- **Task requirements**
List the label that opens each of the bullet points in the text on testing and validation below, in the order they appear.

- **Document text**
6. Testing and Validation

  • Generate rendered snapshot: In your Git repo, store a rendered copy of the chart manifests that will make it easier to detect differences across changes. Those files are known as golden files.
  • Test chart like code: Relying on the golden files only is not enough because it shows only the changes for the default values. So you need to test every value of the values file to ensure everything works as expected when the chart is applied. Think about it like a unit test in a programming language. For that, you can use a Golang library like Terratest, which has modules for helm and k8s.
  • Enable schema validation: Another important safeguard is to define the schema of your values.yaml file. This will show an error to the users when they misspell the key name or value type. There are 2 ways to do that: the first is simple and limited, and involves setting the types in the file values.schema.yaml. Or directly auto-generate values.schema.json (which is basically an OpenAPI schema file) using a tool like bitnami/readme-generator-for-helm, which will save your time and ensure the schema is always up-to-date.

- **Dataset extract**
According to r²SCAN, YScAg₂ in P4/mmm (remark: metallic, and in good metals electrons carry most of the heat) has an electronic thermal conductivity by Wiedemann Franz at 300 K of 33 W/(m K), a bulk over shear modulus of 2.63, a longitudinal sound speed of 4.25 km/s, a transverse sound speed of 2.13 km/s, a mean sound speed of 2.39 km/s, a Debye temperature of 255 K and a minimum lattice thermal conductivity of 0.61 W/(m K).
According to r²SCAN, Ni2RhPtGe2 in P4mm (remark: metallic, and in good metals electrons carry most of the heat) has an electronic thermal conductivity by Wiedemann Franz at 300 K of 31 W/(m K), a bulk over shear modulus of 3.42, a longitudinal sound speed of 4.97 km/s, a transverse sound speed of 2.28 km/s, a mean sound speed of 2.57 km/s, a Debye temperature of 323 K and a minimum lattice thermal conductivity of 0.95 W/(m K).
At the r²SCAN level, CaRhSi3 in I4mm (remark: metallic, and in good metals electrons carry most of the heat) shows an electronic thermal conductivity by Wiedemann Franz at 300 K of 22 W/(m K), a bulk over shear modulus of 2.77, a longitudinal sound speed of 6.09 km/s, a transverse sound speed of 3.01 km/s, a mean sound speed of 3.38 km/s, a Debye temperature of 390 K and a minimum lattice thermal conductivity of 1.0 W/(m K).
According to r²SCAN, SrAuAl in P2₁3 (remark: metallic, and in good metals electrons carry most of the heat) has an electronic thermal conductivity by Wiedemann Franz at 300 K of 23 W/(m K), a bulk over shear modulus of 3.18, a longitudinal sound speed of 3.47 km/s, a transverse sound speed of 1.63 km/s, a mean sound speed of 1.84 km/s, a Debye temperature of 183 K and a minimum lattice thermal conductivity of 0.42 W/(m K).
At the r2SCAN+rVV10 level, CaZrSb in P4/nmm (remark: metallic, and in good metals electrons carry most of the heat) shows an electronic thermal conductivity by Wiedemann Franz at 300 K (r2SCAN) of 28 W/(m K), a bulk over shear modulus of 1.69, a longitudinal sound speed of 4.73 km/s, a transverse sound speed of 2.72 km/s, a mean sound speed of 3.02 km/s, a Debye temperature of 302 K and a minimum lattice thermal conductivity of 0.64 W/(m K).
According to r²SCAN, Ir2Pt in I4/mmm (remark: metallic, and in good metals electrons carry most of the heat) has an electronic thermal conductivity by Wiedemann Franz at 300 K of 86 W/(m K), a bulk over shear modulus of 2.06, a longitudinal sound speed of 4.98 km/s, a transverse sound speed of 2.70 km/s, a mean sound speed of 3.02 km/s, a Debye temperature of 368 K and a minimum lattice thermal conductivity of 0.97 W/(m K).
At the r²SCAN level, MgTiPt6 in P4/mmm (remark: metallic, and in good metals electrons carry most of the heat) shows an electronic thermal conductivity by Wiedemann Franz at 300 K of 39 W/(m K), a bulk over shear modulus of 2.22, a longitudinal sound speed of 4.64 km/s, a transverse sound speed of 2.46 km/s, a mean sound speed of 2.75 km/s, a Debye temperature of 332 K and a minimum lattice thermal conductivity of 0.87 W/(m K).
At the r²SCAN level, Ta₄WMo in P4/mmm (remark: metallic, and in good metals electrons carry most of the heat) shows an electronic thermal conductivity by Wiedemann Franz at 300 K of 57 W/(m K), a bulk over shear modulus of 3.88, a longitudinal sound speed of 4.35 km/s, a transverse sound speed of 1.91 km/s, a mean sound speed of 2.15 km/s, a Debye temperature of 248 K and a minimum lattice thermal conductivity of 0.68 W/(m K).
According to r²SCAN, AgAu₂Zn in P4/mmm (remark: metallic, and in good metals electrons carry most of the heat) has an electronic thermal conductivity by Wiedemann Franz at 300 K of 140 W/(m K), a bulk over shear modulus of 5.59, a longitudinal sound speed of 3.35 km/s, a transverse sound speed of 1.27 km/s, a mean sound speed of 1.45 km/s, a Debye temperature of 169 K and a minimum lattice thermal conductivity of 0.51 W/(m K).
At the r²SCAN level, BaAgGa3 in I4mm (remark: metallic, and in good metals electrons carry most of the heat) shows an electronic thermal conductivity by Wiedemann Franz at 300 K (PBEsol) of 32 W/(m K), a bulk over shear modulus of 1.90, a longitudinal sound speed of 3.75 km/s, a transverse sound speed of 2.08 km/s, a mean sound speed of 2.32 km/s, a Debye temperature of 243 K and a minimum lattice thermal conductivity of 0.55 W/(m K).
At the r²SCAN level, B2 ScAl (remark: metallic, and in good metals electrons carry most of the heat) shows an electronic thermal conductivity by Wiedemann Franz at 300 K of 50 W/(m K), a bulk over shear modulus of 1.75, a longitudinal sound speed of 6.81 km/s, a transverse sound speed of 3.88 km/s, a mean sound speed of 4.31 km/s, a Debye temperature of 480 K and a minimum lattice thermal conductivity of 1.1 W/(m K).
According to r²SCAN, AgNiTe in F4̄3m (remark: metallic, and in good metals electrons carry most of the heat) has an electronic thermal conductivity by Wiedemann Franz at 300 K of 35 W/(m K), a bulk over shear modulus of 4.82, a longitudinal sound speed of 3.76 km/s, a transverse sound speed of 1.52 km/s, a mean sound speed of 1.72 km/s, a Debye temperature of 192 K and a minimum lattice thermal conductivity of 0.53 W/(m K).
According to r²SCAN, Mg₆AlSn in P4/mmm (remark: metallic, and in good metals electrons carry most of the heat) has an electronic thermal conductivity by Wiedemann Franz at 300 K of 94 W/(m K), a bulk over shear modulus of 1.71, a longitudinal sound speed of 5.49 km/s, a transverse sound speed of 3.14 km/s, a mean sound speed of 3.49 km/s, a Debye temperature of 374 K and a minimum lattice thermal conductivity of 0.85 W/(m K).
According to r²SCAN, MnZn₂ in I4₁/amd (remark: metallic, and in good metals electrons carry most of the heat) has an electronic thermal conductivity by Wiedemann Franz at 300 K (PBEsol) of 37 W/(m K), a bulk over shear modulus of 1.75, a longitudinal sound speed of 4.58 km/s, a transverse sound speed of 2.61 km/s, a mean sound speed of 2.90 km/s, a Debye temperature of 359 K and a minimum lattice thermal conductivity of 0.94 W/(m K).
At the r²SCAN level, NiP in Cmc21 (remark: metallic, and in good metals electrons carry most of the heat) shows an electronic thermal conductivity by Wiedemann Franz at 300 K of 15 W/(m K), a bulk over shear modulus of 2.19, a longitudinal sound speed of 6.76 km/s, a transverse sound speed of 3.60 km/s, a mean sound speed of 4.03 km/s, a Debye temperature of 520 K and a minimum lattice thermal conductivity of 1.5 W/(m K).
According to r²SCAN, LaCu4Au in F-43m (remark: metallic, and in good metals electrons carry most of the heat) has an electronic thermal conductivity by Wiedemann Franz at 300 K of 26 W/(m K), a bulk over shear modulus of 3.75, a longitudinal sound speed of 3.87 km/s, a transverse sound speed of 1.72 km/s, a mean sound speed of 1.94 km/s, a Debye temperature of 230 K and a minimum lattice thermal conductivity of 0.65 W/(m K).
At the r²SCAN level, YPd₅Al₂ in I4/mmm (remark: metallic, and in good metals electrons carry most of the heat) shows an electronic thermal conductivity by Wiedemann Franz at 300 K of 79 W/(m K), a bulk over shear modulus of 2.32, a longitudinal sound speed of 5.11 km/s, a transverse sound speed of 2.67 km/s, a mean sound speed of 2.99 km/s, a Debye temperature of 356 K and a minimum lattice thermal conductivity of 0.93 W/(m K).
At the r²SCAN level, SrAl₃Si in I4mm (remark: metallic, and in good metals electrons carry most of the heat) shows an electronic thermal conductivity by Wiedemann Franz at 300 K of 38 W/(m K), a bulk over shear modulus of 1.78, a longitudinal sound speed of 5.90 km/s, a transverse sound speed of 3.35 km/s, a mean sound speed of 3.72 km/s, a Debye temperature of 400 K and a minimum lattice thermal conductivity of 0.91 W/(m K).
As measured, Fe (Im-3m) has a longitudinal speed of sound of 5960 m/s, a transverse speed of sound of 3.24 km/s (polycrystal, 295 K), a mean speed of sound of 3.488 km/s (Debye velocity from nuclear resonant inelastic x-ray scattering) and a Debye temperature of 467 K (α, bcc). According to r²SCAN, bcc elemental iron in Im3̄m (remark: metallic, and in good metals electrons carry most of the heat) has an electronic thermal conductivity by Wiedemann Franz at 300 K (PBEsol) of 120 W/(m K), a bulk over shear modulus of 2.60, a longitudinal sound speed of 5.78 km/s, a transverse sound speed of 2.92 km/s, a mean sound speed of 3.27 km/s, a Debye temperature of 428 K and a minimum lattice thermal conductivity of 1.2 W/(m K).
At the r²SCAN level, HfTi₃C₄ in Pm3̄m (remark: metallic, and in good metals electrons carry most of the heat) shows an electronic thermal conductivity by Wiedemann Franz at 300 K of 44 W/(m K), a bulk over shear modulus of 1.34, a longitudinal sound speed of 8.43 km/s, a transverse sound speed of 5.16 km/s, a mean sound speed of 5.70 km/s, a Debye temperature of 768 K and a minimum lattice thermal conductivity of 2.1 W/(m K).
According to r²SCAN, La₂PdCuGe₄ in Amm2 (remark: metallic, and in good metals electrons carry most of the heat) has an electronic thermal conductivity by Wiedemann Franz at 300 K of 14 W/(m K), a bulk over shear modulus of 2.08, a longitudinal sound speed of 4.52 km/s, a transverse sound speed of 2.45 km/s, a mean sound speed of 2.73 km/s, a Debye temperature of 296 K and a minimum lattice thermal conductivity of 0.70 W/(m K).
At the r²SCAN level, Sc2SbSe in P-6m2 (remark: metallic, and in good metals electrons carry most of the heat) shows an electronic thermal conductivity by Wiedemann Franz at 300 K of 28 W/(m K), a bulk over shear modulus of 1.61, a longitudinal sound speed of 5.16 km/s, a transverse sound speed of 3.01 km/s, a mean sound speed of 3.34 km/s, a Debye temperature of 347 K and a minimum lattice thermal conductivity of 0.76 W/(m K).
According to r²SCAN, Ti₄C₂AsP in P6̄m2 (remark: metallic, and in good metals electrons carry most of the heat) has an electronic thermal conductivity by Wiedemann Franz at 300 K of 13 W/(m K), a bulk over shear modulus of 1.92, a longitudinal sound speed of 7.85 km/s, a transverse sound speed of 4.35 km/s, a mean sound speed of 4.85 km/s, a Debye temperature of 615 K and a minimum lattice thermal conductivity of 1.7 W/(m K).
{"compound": "ScCo3B", "space_group": "Pm-3m", "method": "DFT (r2SCAN)", "site moments (Sc) [μB]": -0.05}
{"compound": "Ba2PdGa", "space_group": "R3m", "method": "r²SCAN+rVV10", "site moments (Pd) [μB]": 0.07, "site moments (Ga) [μB]": 0.07}
{"compound": "KNpTe2", "space_group": "R-3m", "method": "r²SCAN+rVV10", "site moments (Np) [μB]": 3.86, "site moments (Te) [μB]": -0.05}
{"compound": "Ag3PdCl8", "space_group": "R-3m, #166", "method": "r²SCAN+rVV10", "site moments (Ag) [μB]": 0.15}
Computed values

formula  symmetry  method  result
tetragonal Sr2Pd4ZnSn3  P-4m2, no. 115  r2SCAN  (ρλ)_max (worst transport axis) 27.2 ×10⁻¹⁶ Ω m²
tetragonal V5Ru4Pt  P4/mmm, no. 123  r2SCAN  (ρλ)_max (worst transport axis) 38.3 ×10⁻¹⁶ Ω m²; current spin polarization 12 %
orthorhombic Li2Ba2Cd  Immm, no. 71  r2SCAN  (ρλ)_max (worst transport axis) 36.5 ×10⁻¹⁶ Ω m²; current spin polarization -47 %
Y3Ru3Al  Cmcm  r2SCAN  (ρλ)_max (worst transport axis) 25.7 ×10⁻¹⁶ Ω m²
tetragonal SmRu2Si2  I4/mmm, no. 139  r2SCAN  (ρλ)_max (worst transport axis) 17.3 ×10⁻¹⁶ Ω m²
tetragonal BaAu2In2  I4/mmm, no. 139  r2SCAN  (ρλ)_max (worst transport axis) 21.0 ×10⁻¹⁶ Ω m²
hexagonal LaPt2Zn3  P6/mmm, no. 191  r2SCAN  (ρλ)_max (worst transport axis) 19.8 ×10⁻¹⁶ Ω m²
rhombohedral YbZrAs2  R-3m, no. 166  r2SCAN  (ρλ)_max (worst transport axis) 38.9 ×10⁻¹⁶ Ω m²
monoclinic ScNb3Mn8  Cm, no. 8  r2SCAN  (ρλ)_max (worst transport axis) 63.1 ×10⁻¹⁶ Ω m²
FeZnGe4  I4/mcm  r2SCAN  (ρλ)_max (worst transport axis) 74.0 ×10⁻¹⁶ Ω m²
monoclinic La8InGa2  C2/m, no. 12  r2SCAN  (ρλ)_max (worst transport axis) 42.8 ×10⁻¹⁶ Ω m²
tetragonal TiPd2Al3  P4/mmm, no. 123  r2SCAN  (ρλ)_max (worst transport axis) 16.4 ×10⁻¹⁶ Ω m²
hexagonal Ta2Fe3Sn  P6_3/mmc, no. 194  r2SCAN  (ρλ)_max (worst transport axis) 32.1 ×10⁻¹⁶ Ω m²
BaAg6In4  P-6  r2SCAN  (ρλ)_max (worst transport axis) 15.9 ×10⁻¹⁶ Ω m²
orthorhombic Zr2IrPt  Pmc2_1, no. 26  r2SCAN  (ρλ)_max (worst transport axis) 19.5 ×10⁻¹⁶ Ω m²
orthorhombic Cu5AlSi  Cmcm, no. 63  r2SCAN  (ρλ)_max (worst transport axis) 16.0 ×10⁻¹⁶ Ω m²
tetragonal NbNi5Zn4  P4/mmm, no. 123  r2SCAN  (ρλ)_max (worst transport axis) 11.2 ×10⁻¹⁶ Ω m²
trigonal Pd2RhTe6  P-31m, no. 162  r2SCAN+rVV10  (ρλ)_max (worst transport axis) 25.7 ×10⁻¹⁶ Ω m²
LaYGeSe  R3m  r2SCAN+rVV10  (ρλ)_max (worst transport axis) 102 ×10⁻¹⁶ Ω m²
tetragonal Fe4NiPd15  P4/mmm, no. 123  r2SCAN  (ρλ)_max (worst transport axis) 15.5 ×10⁻¹⁶ Ω m²; current spin polarization 68 %
CaAg4ZnGa2  R-3m  r2SCAN  (ρλ)_max (worst transport axis) 18.8 ×10⁻¹⁶ Ω m²
tetragonal Ca2Pt4SnSi3  P-4m2, no. 115  r2SCAN  (ρλ)_max (worst transport axis) 76.6 ×10⁻¹⁶ Ω m²
trigonal La3Bi2Se  P-3m1, no. 164  r2SCAN+rVV10  (ρλ)_max (worst transport axis) 55.4 ×10⁻¹⁶ Ω m²
CrNi15Ge4  P4/mmm  r2SCAN  (ρλ)_max (worst transport axis) 50.4 ×10⁻¹⁶ Ω m²; current spin polarization 12 %
monoclinic Cu12Zn5Ga2  C2/m, no. 12  r2SCAN  (ρλ)_max (worst transport axis) 12.0 ×10⁻¹⁶ Ω m²
orthorhombic Cu2SiSe3  Imm2, no. 44  r2SCAN  (ρλ)_max (worst transport axis) 899 ×10⁻¹⁶ Ω m²
Pd8BiAs2  P-1  r2SCAN  (ρλ)_max (worst transport axis) 27.3 ×10⁻¹⁶ Ω m²
Nb6AlSn  Amm2  r2SCAN  (ρλ)_max (worst transport axis) 32.0 ×10⁻¹⁶ Ω m²
Ti5Nb5As6  Amm2  r2SCAN  (ρλ)_max (worst transport axis) 36.2 ×10⁻¹⁶ Ω m²
tetragonal Ag4In  I4/m, no. 87  r2SCAN  (ρλ)_max (worst transport axis) 9.80 ×10⁻¹⁶ Ω m²
monoclinic Sr3Pd4Sn2  C2/m, no. 12  r2SCAN  (ρλ)_max (worst transport axis) 81.0 ×10⁻¹⁶ Ω m²
monoclinic Fe2RhSe4  C2/m, no. 12  r2SCAN+rVV10  (ρλ)_max (worst transport axis) 74.4 ×10⁻¹⁶ Ω m²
## bond scission of adsorbed CH2C(CH)CH2 that gives CH2C(C)CH2* and H* on molybdenum (111)
rev-vdW-DF2 results
remark: not checked against measurements
ΔE_rxn (species adsorbed separately): -0.50 eV

## reaction CN* → C* + N* on N-terminated ε-TaN(10-11)
rev-vdW-DF2 results
remark: not checked against measurements
ΔE_rxn (species adsorbed separately): 0.22 eV

## bond scission of adsorbed CH3CH2CH2C that gives CH3CH2CHC* and H* on nickel (111)
RPBE//rev-vdW-DF2 results
remark: not checked against measurements
ΔE_rxn (species adsorbed separately): 0.25 eV

## methylated amorphous SiO2 with 2.8 Si-CH3/nm² and 1.4 OH/nm² (model of SiOCH), reaction OH* + BuSH → SBu* + H2O (BuSH = butanethiol), 1.45 nm² surface unit cell
rev-vdW-DF2//r2SCAN+rVV10 results
remark: not checked against measurements; one patch of a glass that a learned potential made; the slab may have a lower form
reaction energy with the products still adsorbed, referenced to the separated reactants: -0.01 eV
ΔEr for non-interacting reactants going to non-interacting products: 0.25 eV
energy cost of desorbing the volatile by-product: 0.26 eV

- **Result of this exercise**
The labels are "Generate rendered snapshot", "Test chart like code" and "Enable schema validation".